Recession silver lining for some

Anthony Hilton
14 Nov 2008


In a week when one of our largest charities, the Wellcome Foundation, has invited bids for its £3.8 billion (£2.6 billion) private-equity portfolio, when the American giant KKR - the original barbarian at the gate - sold a large chunk of its own portfolio at a discount and both Carlyle in the US and Permira, one of the biggest British houses, sent a message to potential investors offering help should they struggle to meet their funding commitments, it becomes pretty obvious the stresses of the credit crunch are biting in this sector too.

It is an arcane area, but in the good times providers of capital to buyout groups got into the habit of overcommitting - offering 150% of what they had available in the hope that when the time came they would have the money. They are now seriously embarrassed.

In many ways that is to be expected. So much of private equity's success was rooted in debt being cheaper than equity, because this allowed them to buy stock market-listed companies on the cheap and gear them to the hilt.

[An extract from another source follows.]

formula	symmetry	method	density [g/cm³]	formation energy ΔE_cp relative to the most competing phases [meV per atom]	D(E_F) [per eV per atom]
TiSrO2	P4/mmm	r2SCAN+U	4.51	110	0.23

We ran ωB97M-V//r2SCAN+rVV10 on the reaction C5HF6O2* + H2 → Hhfac + H* at a full inhibitor layer of hexafluoroacetylacetone (enol) (bound by Hhfac + OH* → C5HO2F6* + H2O; 0.7 per nm²) on SiOCH model surface of methylated a-SiO2 (2.8 Si-CH3/nm², 1.4 OH/nm²) (lateral cell area: 1.45 nm²) (remark: r2SCAN+rVV10 missed its lab check on layers' densities and losses; one patch of a glass that a learned potential made; the slab may have a lower form) and found that its ETS − EIS, with the adsorbed state as initial state (IS) is 1.93 eV, its ΔE‡ relative to the separated reactants is 1.87 eV, its adsorbed-product state energy with respect to the isolated reactants is 0.44 eV, its ΔE_rxn (separated reactants → separated products) is 1.08 eV and its ΔE_des (gaseous product) is 0.64 eV.

We ran HSE06-D3(BJ)//r2SCAN+rVV10 with a ωB97M-V cluster correction on the etch step (*Si)2(*SiI)SiI + HI(g) → (*Si)(*SiI)SiI2 + *SiH (HI breaking the Si-Si back bond) on (2×1)-reconstructed Si(100) surface with each dimer atom capped by a single I (periodic slab with a lateral area of 1.18 nm²) (remark: r2SCAN+rVV10 missed its lab check on barriers; a lower path may exist; includes the strain of a crowded layer) and found that its E(TS) − E(adsorbed reactants) is 3.04 eV, its saddle-point energy relative to the separated-reactant asymptote is 2.80 eV, its Ea,rev is 1.72 eV and its largest energy rise from any state to a later one on the reaction profile (overall barrier) is 3.04 eV.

So much too depended on having easy exits - either selling the investments back to the stock market, or more often selling them to another private-equity house willing and able to stuff in even more debt. With credit no longer available, they can no longer do big deals.

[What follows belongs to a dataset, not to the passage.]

DFT results

According to rev-vdW-DF2, CF3 on unpassivated CoSi2(111), Si-Co-Si trilayer-terminated (molecular adsorbate, areal density 0.91 nm⁻²) (remark: at best metastable, as a reacted form is lower in r2SCAN+rVV10) has a shortest bond from adsorbate C to surface Si of 1.98 Å.
According to rev-vdW-DF2, CO adsorbed on Si-terminated PtSi(011) (axes b < a < c) has a shortest bond from adsorbate C to surface Si of 1.84 Å and a C-O bond length within the adsorbate of 1.15 Å.
According to rev-vdW-DF2, CF2 on the bare (010) surface of orthorhombic NiSi (Pnma, b the shortest lattice parameter) (molecular adsorbate, areal density 0.89 nm⁻²) (remark: the thin slab distorts; the surface is metastable, as it has a lower form; at best metastable, as a reacted form is lower in r2SCAN+rVV10; a bond of the surface opens) has a shortest bond from adsorbate C to surface Si of 2.00 Å.
According to rev-vdW-DF2, cyclo[CH(SiCl3)CHCHCHCH] adsorbed on MoSi2(112), tetragonal polymorph, Si-terminated has a shortest bond from adsorbate C to surface Si of 2.00 Å, a longest Cl-Si bond length within the adsorbate of 2.06 Å, a Si-C bond length within the adsorbate of 1.86 Å and a longest C-C bond length within the adsorbate of 1.56 Å.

With the stock market in the doldrums and only hard-nosed trade buyers around, they find it difficult to sell their existing investments. So all that can be brought to bear is the ability to deliver operational improvement to the businesses they own. That was always thinner on the ground than they liked to pretend, and it will be harder still to deliver in an ailing economy.

But the discomfort of the large houses is not typical of the whole sector. Electra reported yesterday and looks in remarkably good health. But there are reasons for this, the principle one being that it saw the crash coming - or at least that the good times would have to come to an end - and positioned itself accordingly. It sold a lot of assets near the top of the market, bought resilient defensive stocks at home and abroad and purchased the mezzanine debt.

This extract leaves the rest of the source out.